Topics Justice

Question Suppose I take a taxi with a friend. She gets out when the fare is $3 and I get out when the fare is at $6. How should we distribute the total cost fairly? One idea is that I should pay double what my friend pays. $6 = X + 2X where X is the amount paid by my friend. So I would pay $4. But another idea is that we should share the fare up to her exit, then I should pay alone after. So X = $3/2 where X is the amount paid by my friend.

Accepted:
April 17, 2009

Comments

Here's another idea. Figure out how much would it have cost each of you to take the taxi separately. Let's say it's $3 for her (it went straight to her place), and $5 for you (the taxi had to go a bit out of its way, from your point of view). Then each of you should pay the appropriate proportion of what you would have paid, had you taken separate taxis.

Let her be A, and let you be C. Let AJ be her fare for your joint ride. Let AS be her fare had you ridden separately; in practice, AJ=AS, since the fact that you are in the cab won't change the route (unless you ask the driver to take the scenic route, for reasons we will not discuss). Let CJ and CS be yours jointly and separately, too. Normally, CJ >= CS (going together didn't make the fare to your place less than it would have been), though we don't have to assume that, either.
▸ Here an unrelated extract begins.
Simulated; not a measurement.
{"formula": "Y2Ru2O7", "space_group": "Fd-3m", "property": "barrier to an ion's migration", "of": {"ion": "O", "charge": -2, "mechanism": "vacancy", "path": "the easiest"}, "method": {"name": "HSE06 in a supercell, on paths from nudged elastic bands in the learned potential PET-OMat", "program": "The DFT code, with UPET 0.3.1 and ASE 3.30 for the paths", "known_error": "In our tests on 21 barriers of charged defects in insulators, nearly all of them vacancies, HSE06 missed the measured one by 0.16 eV on average and was too low in 17, where r²SCAN missed by 0.13 eV; none of those tests was on a magnet."}, "notes": ["The barrier is the least energy, above the lowest form of one isolated vacancy, at which the hops that were found join into an endless path. The energy to make the vacancy, its binding to other defects, and zero-point motion are left out.", "The supercell has 88 atoms and repeats every 10.1 Å, with the crystal's lattice held. The vacancy is made by removing O²⁻, against a uniform background charge, so no polaron goes with it. The lattice is r²SCAN's, and HSE06's own could give another barrier. The potential has no notion of charge, so its own energies may be those of another charge.", "The potential's own figures and the size corrections come from structures that the learned potential PET-OMat relaxed and DFT didn't. The potential was trained on PBE, and has no notion of charge.", "Each energy has its own size correction, for the strain between the defect and its periodic copies, which the potential finds in a cell of 176 atoms. By a sum over point charges, the charge's interaction with its copies makes the barrier too high by about 0.4 eV divided by the static permittivity, which wasn't calculated.", "HSE06 samples the supercell's whole zone with a mesh of 4 k-points.", "PET-OMat takes no spins as input, and learned mostly from parallel ones.", "An element's sites are numbered in the order in which the structure lists them.", "The search follows a limited number of forms and hops, and can miss a lower path.", "Fixed settings of the search for hops, unless a run says otherwise: BFGS relaxes the defect's forms to 0.015 eV/Å or for 150 steps, whichever comes first. Each hop is first relaxed halfway along, in up to 5 of the roomiest ways past the atoms in between. Only hops that may bear on a barrier, and a few more, get a band, by one of those ways. Another way gets one only if its middle lies below that band's top, so a lower way can be missed. A band starts with 5 to 9 images between its ends, and has springs of 1 eV/Å² and the improved tangent. FIRE moves it to 0.3 eV/Å or for 25 steps, and then, with its top image climbing and looser limits for the others, to 0.04 eV/Å or for 80 steps. A band that passes a resting place is split there. A top image that hasn't settled is then moved on its own, by BFGS. A hop is given up if its ends relax to other places, if over 0.12 eV/Å is left on its top image, or if an atom jumps over 2.2 Å between images. In a larger cell BFGS relaxes each form and saddle to 0.01 eV/Å or for 110 steps, with a saddle kept from moving along its band. Any band still running 120 minutes into the search is stopped, and so is any relaxation at 180 minutes.", "Fixed settings of DFT's correction of a hop: it takes up to 10 quasi-Newton steps, which start from the potential's force constants and move no atom over 0.2 Å. They end once the next is predicted to change the energy by under 0.02 eV, or 0.06 after the last that is allowed, and that change is added. A saddle whose first forces reach 0.15 eV/Å (rms) is also tested by a step off it, if any step is left. HSE06 takes its own such steps after the semilocal functional's, from that one's geometry and force constants wherever it has settled the cell.", "The remaining notes are on the crystal's structure and ground state.", "r²SCAN can choose the wrong magnetic order, or give one to a crystal that really has none."], "caution": "The crystal's structure or ground state is in some doubt; see the notes after the results.", "structure": {"origin_choice": 2, "cell": {"a": 10.148}, "sites": [["Y", "16c", 0, 0, 0], ["Ru", "16d", 0.5, 0.5, 0.5], ["O", "8a", 0.125, 0.125, 0.125], ["O", "48f", 0.4138, 0.125, 0.125]], "relaxed_in": "r²SCAN", "starting_structure": "a calculated one from the Materials Project"}, "values": {"barrier_eV": 0.68, "path_crosses_the_crystal": "in all three directions", "hops_calculated_in_DFT": [{"between": "O2 and O2", "length_Å": 2.6, "saddle_above_the_lowest_form_eV": 0.68}], "neighbours_of_the_moving_ion": {"at_the_limiting_saddle": "1 Ru at 1.79 Å and 1 Y at 2.19 Å", "nearest_other_atom_there": "O at 2.65 Å", "nearest_Ru_there_had_they_not_moved": "1.68 Å", "nearest_Ru_when_it_is_on_its_lattice_site": "2 at 2.00 Å"}, "size_correction_in_the_barrier_eV": -0.04, "by_the_learned_potential_alone": {"barrier_eV": 0.82, "energies_along_the_limiting_hop_without_size_correction_eV": [0.01, 0.23, 0.67, 0.85, 0.73, 0.31, 0.02], "limiting_hop_bows_by_Å": 0.1}}, "ground_state": {"method": "r²SCAN", "program": "dft", "energy_above_hull_meV_per_atom": 0, "magnetic_order": "antiferromagnetic", "kind_of_order_is_decided_in_this_method": false}, "notes_on_the_results": {"notes": ["As the potential relaxes it, without DFT, the vacancy is lowest at O2. It is 1.83 eV higher at O1.", "For comparison, r²SCAN by the DFT code puts the limiting saddle 0.79 eV above the same form of the vacancy, with the same correction for the cell's size, where HSE06 has 0.68.", "The supercell's net moment is 0.0 μB with the vacancy at rest, and 0.0 at the saddle. Each was started from one pattern of spins, and other states of the spins or orbitals, which weren't searched, could shift the barrier.", "On the vacancy as r²SCAN had relaxed it, HSE06 found forces of 0.27 eV/Å (rms), and took 3 steps, which moved atoms by up to 0.04 Å. On the saddle as r²SCAN had relaxed it, HSE06 found forces of 0.22 eV/Å (rms), and took 2 steps, which moved atoms by up to 0.04 Å.", "Of 4 candidate hops, the potential has a finished band for 2. With no correction for the cell's size, it has the limiting hop's top at 0.85 eV. The lowest hop that this calculation left to the potential is one from O2 to O2, of 3.03 Å along ⟨110⟩, with its top at 0.71 eV. Those with no finished band include one from O2 to O1, of 2.93 Å along ⟨100⟩, whose roughly relaxed middle lies at 2.56 eV.", "In the supercell the potential has 0.85 eV for the saddle that limits its own easiest path, and on the same structures, with no atom moved, a second potential, MACE-MPA-0, has 0.99 eV.", "The remaining notes are on the crystal's structure and ground state.", "The magnetic order is undecided, since the states that were compared may fill their orbitals differently.", "In its magnetic order, a distortion shifts atoms by up to 0.01 Å, which is averaged out in the structure that is given.", "Without a U, the gap in r²SCAN of a compound with moments on an open d shell can be several times too narrow.", "The ground state leaves out spin–orbit coupling, which is strong on Ru, and can change or remove the moments, and with them the order and any gap."]}, "run_times": {"this_property": ["PBEsol+U single point, 2 runs (44 atoms, 4 k-points, spin-polarised): 14 to 16 s each on 4 vCPUs (AMD EPYC).", "PBEsol+U search for the lowest filling of the orbitals (44 atoms, 4 k-points, spin-polarised, light settings): 2.3 min on 4 vCPUs (AMD EPYC).", "HSE06 single point, 2 runs (44 atoms, 4 k-points, spin-polarised): 3.1 to 3.6 min each on 16 vCPUs (AMD EPYC).", "HSE06 single point, 8 runs (87 atoms, 4 k-points, spin-polarised, charged cell): 39 to 48 min each on 32 vCPUs (AMD EPYC), summing to 5.7 h.", "r²SCAN single point (44 atoms, 4 k-points, spin-polarised): 18 s on 4 vCPUs (AMD EPYC).", "r²SCAN single point, 7 runs (87 atoms, 4 k-points, spin-polarised, charged cell): 34 to 76 s each on 16 vCPUs, summing to 5.0 min.", "The learned potential PET-OMat, relaxations and nudged elastic bands for a vacancy's hops, then single points of the smaller cell in MACE-MPA-0 (87 atoms, at least 2 paths, minima and saddles relaxed again with 175 atoms): 3.1 min on 16 vCPUs (AMD EPYC).", "The learned potential PET-OMat, finite-difference Hessian to precondition DFT's steps, 2 runs (87 atoms): 55 to 56 s each on 4 vCPUs (Intel Xeon).", "Together these used 186 vCPU-hours."]}}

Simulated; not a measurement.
{"formula": "LaMg2NbN4", "space_group": "Pmn2_1", "property": "point defect", "of": {"defect": "N vacancy", "site": ["N", "4b", 0.2162, 0.6608, 0.6055]}, "method": {"name": "r²SCAN supercell at one k-point, searched from several starting structures in PBEsol, corrected for its size, and set against HSE06's band edges", "program": "VASP 6.6.1, with our DFT code for the band edges and the permittivity, and pydefect 0.10.1 for the correction", "known_error": "Seven anion vacancies' levels were 0.6 eV from measured ones on average; formation energies were 0.5 eV off for Schottky and Frenkel pairs, nearly all in halides, and a like calculation of neutral oxygen vacancies was 0.8 eV off."}, "notes": ["The remaining notes are on the crystal's structure and ground state.", "The gap in r²SCAN is typically 20 to 30% too narrow, by our tests."], "caution": "Some of these results are doubtful; see the notes after them.", "structure": {"cell": {"a": 7.4, "b": 5.938, "c": 5.465}, "sites": [["La", "2a", 0, 0.1776, 0], ["Mg", "4b", 0.2493, 0.3316, 0.4846], ["Nb", "2a", 0, 0.8056, 0.4797], ["N", "2a", 0, 0.1352, 0.5322], ["N", "2a", 0, 0.786, 0.1245], ["N", "4b", 0.2162, 0.6608, 0.6055]], "relaxed_in": "r²SCAN", "starting_structure": "a calculated one from the Alexandria database"}, "values": {"host_band_gap_eV": 3.5, "stable_charges": [3, 2, 1, 0, -1], "further_charges_may_be_stable": true, "transition_levels": [{"charges": "+3/+2", "above_valence_band_eV": 0.12, "below_conduction_band_eV": 3.39}, {"charges": "+2/+1", "above_valence_band_eV": 1.04, "below_conduction_band_eV": 2.46}, {"charges": "+1/0", "above_valence_band_eV": 2.79, "below_conduction_band_eV": 0.72}, {"charges": "0/-1", "above_valence_band_eV": 3.25, "below_conduction_band_eV": 0.25}], "formation_energy_with_fermi_level_at_valence_band_top_eV": {"+3": -2.0, "+2": -1.88, "+1": -0.84, "0": 1.95, "-1": 5.2, "-2": 8.79, "-3": 12.78}, "formation_energy_with_fermi_level_in_mid_gap_eV": 0.91, "growth_for_these_energies": {"favours_the_defect": "most", "chemical_potentials_from_elements_at_0_K_eV": {"N": -2.0}, "in_equilibrium_with": ["the phases into which the crystal would decompose, in its place", "solid Mg₂NbN₃ from the Materials Project", "solid Mg₃N₂ from the Materials Project", "solid MgNb₂N₃ from our own calculations"]}, "opposite_growth": {"chemical_potentials_from_elements_at_0_K_eV": {"N": -1.03}, "in_equilibrium_with": ["the phases into which the crystal would decompose, in its place", "N₂ gas at 1000 K and 1 bar"], "adds_to_formation_energy_eV": 0.97}, "unpaired_electrons": {"+3": 0, "+2": 1, "+1": 0, "0": 1, "-1": null}, "capture_of_a_carrier": {"charge_before": 2, "captures": "electron", "zero_phonon_line_eV": 2.46, "relaxation_energy_eV": 0.5, "mean_phonon_energy_meV": 50, "huang_rhys_factor": 10.0, "classical_barrier_to_nonradiative_capture_eV": 1.94, "emission_peak_if_radiative_eV": 1.96, "emission_width_at_300_K_eV": 0.43}}, "ground_state": {"method": "r²SCAN", "program": "our DFT code", "energy_above_hull_meV_per_atom": 10, "magnetic_order": "none"}, "notes_on_the_results": {"notes": ["Charges from +3 to −3 were calculated, in a supercell of 64 atoms whose images lie 10.9 Å apart. There, at one mean-value k-point, away from Γ, VASP relaxed 17 defect structures with PBEsol, and then, with r²SCAN, the best at each charge that the defect held. A relaxation stops, often at its first step in the second functional, once it is predicted to gain under 4 meV more in the first or 8 meV in the second, and that gain is counted. One that runs out of steps may have up to 50 meV left. The size correction (after Kumagai and Oba) uses a static permittivity of 11.6 to 15.5 by axis. Of three sites it is on the one that is lowest at a charge of +3, by 0.23 and 0.56 eV in PBEsol. Its other charges were started only there, and on another site its levels may differ.", "Aligned by the mean electrostatic potential, HSE06's valence-band top lies 0.52 eV below r²SCAN's, and its conduction-band bottom 0.13 eV above r²SCAN's, whose gap is 2.85 eV with the supercell's settings. Unless it is said below, a deep level stays put while those edges move, so its depth changes by that edge's shift.", "At a charge of +3, its nearest Nb (at first 1.94 Å away) moves by under 0.05 Å on average, and its 2 nearest Mg (at first 2.08 Å away) move about 0.45 Å outwards. At a charge of +2, with one unpaired electron and 56% of the atoms' spin on one Nb, its nearest Nb (at first 1.94 Å away) moves by under 0.05 Å on average, and its 2 nearest Mg (at first 2.08 Å away) move about 0.3 Å outwards. At a charge of +1, its nearest Nb (at first 1.94 Å away) moves about 0.05 Å outwards, and its 2 nearest Mg (at first 2.08 Å away) move about 0.05 Å outwards. At a charge of 0, with one unpaired electron and 47% of the atoms' spin on one Nb, its nearest Nb (at first 1.94 Å away) moves about 0.05 Å inwards, and its 2 nearest Mg (at first 2.08 Å away) move by under 0.05 Å on average. At a charge of −1, with two unpaired electrons and 44% of the atoms' spin on one Nb, its nearest Nb (at first 1.94 Å away) moves about 0.05 Å inwards, and its 2 nearest Mg (at first 2.08 Å away) move about 0.05 Å inwards.", "These energies put the crystal 10 meV per atom above its competing phases of other formulas, which is within the functional's error, so it is taken as level with them, which narrows the chemical potentials' range or fixes them.", "At a charge of +2 the defect can capture an electron from the conduction-band bottom, which frees 2.46 eV. The atoms then move, by 2.8 amu^½ Å in mass-weighted distance, and give 0.50 eV to phonons, so the emission peaks at 1.96 eV. Of that relaxation, 0.21 eV is the correction for the cell's size, mostly for the ions' polarisation beyond it. The motion and its forces are only those within the cell. By the forces that set off that motion, the phonons' mean energy is 50 meV, and so the Huang–Rhys factor is 10. That makes the band 0.37 eV wide at half its height in the cold, and 0.43 eV at 300 K. The two states' parabolas cross 1.9 eV up, which is the classical barrier to capture without light. Any error in HSE06's gap passes into these energies. Stiff modes rule the phonons' mean energy, so the Huang–Rhys factor is a lower bound. In our tests in GaN, this method's emission peaks were 0.15 to 0.9 eV too low.", "The spin isn't settled, since with no unpaired electrons the charge of −1 lies only about 0.02 eV higher than with two. Much of the conduction-band bottom lies on La, whose 4f levels r²SCAN misplaces, so the defect's levels are less sure than usual. That near the valence-band top, and at so high a charge, (+3/+2) may not lie in the gap at all, given the error of the correction for the cell's size.", "A separate search, for the crystal's doping limits, found this defect lower, with a formation energy at the valence-band top of 5.04 eV at a charge of −1 and 8.55 eV at −2, though perhaps on another site. So a stable charge or a level may be missing or wrong here.", "N₂ is taken as no richer than at 1000 K and 1 bar, and all else is at 0 K. With the Fermi level less than 0.94 eV above the valence-band top its energy is below zero, so it would form until it had pushed the Fermi level back.", "The level (+3/+2) lies inside r²SCAN's own valence band, and would leave the gap if it moved with that edge to HSE06's. Each charge's spin was chosen at a k-point that splits degenerate levels, and in PBEsol unless another came close there, so a higher one may be the true one. HSE06 often makes so wide a gap too narrow, by a few tenths of an eV or, in the widest, by over 2 eV, so levels may lie further from one edge or both than is given, and one just inside the true gap may be missed. The edges' error also passes into the formation energies of charged states, and of those with a shallow or localised carrier."]}, "run_times": {"this_property": ["Our DFT code, r²SCAN single point (16 atoms, 36 k-points): 10 s on 4 vCPUs (AMD EPYC).", "Our DFT code, HSE06 single point with band energies (16 atoms, 54 k-points, bands at 2 k-points): 1.7 min on 16 vCPUs (Intel Xeon).", "Our DFT code, r²SCAN single point with band energies (16 atoms, 72 k-points, bands at 4 k-points): 28 s on 4 vCPUs (Intel Xeon).", "Our DFT code, r²SCAN DFPT Γ-point phonons, permittivity and Born charges with their ground state (16 atoms, 36 k-points, further k-points of its own for the field's response): 41 s on 16 vCPUs (Intel Xeon).", "pydefect, finite-size charge corrections, 24 runs: 2 to 3 s each on 4 vCPUs, summing to 60 s.", "Its runs, timed or not, include those on the perfect crystal, and any on an element, but not those behind its hull of competing phases."]}}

Anyway, consider now the ratio CJ/(AS+CS). This is the proportion of the actual cost to what it would have cost to get you home separately. My proposal is that she should pay AS*CJ/(AS+CS) and that you should pay CS*CJ/(AC+CS). Note that if we add these, we get (AS+CS)*CJ/(AS+CS) = CJ, which means we have the right amount of money in the end.

This will save you both money, obviously, so long as CJ/(AS+CS) < 1, that is, so long as the total fare for the joint trip is less than it would have cost to get you home separately. (I.e., you don't live in completely opposite directions.) If it would have cost more, then it would not have made financial sense anyway for you to share a cab, though you might have had other reasons, even good ones, to do so. (These probably had to do with taking the scenic route.) In that case, however, it does seem as if you ought to share the additional cost, which this formula delivers.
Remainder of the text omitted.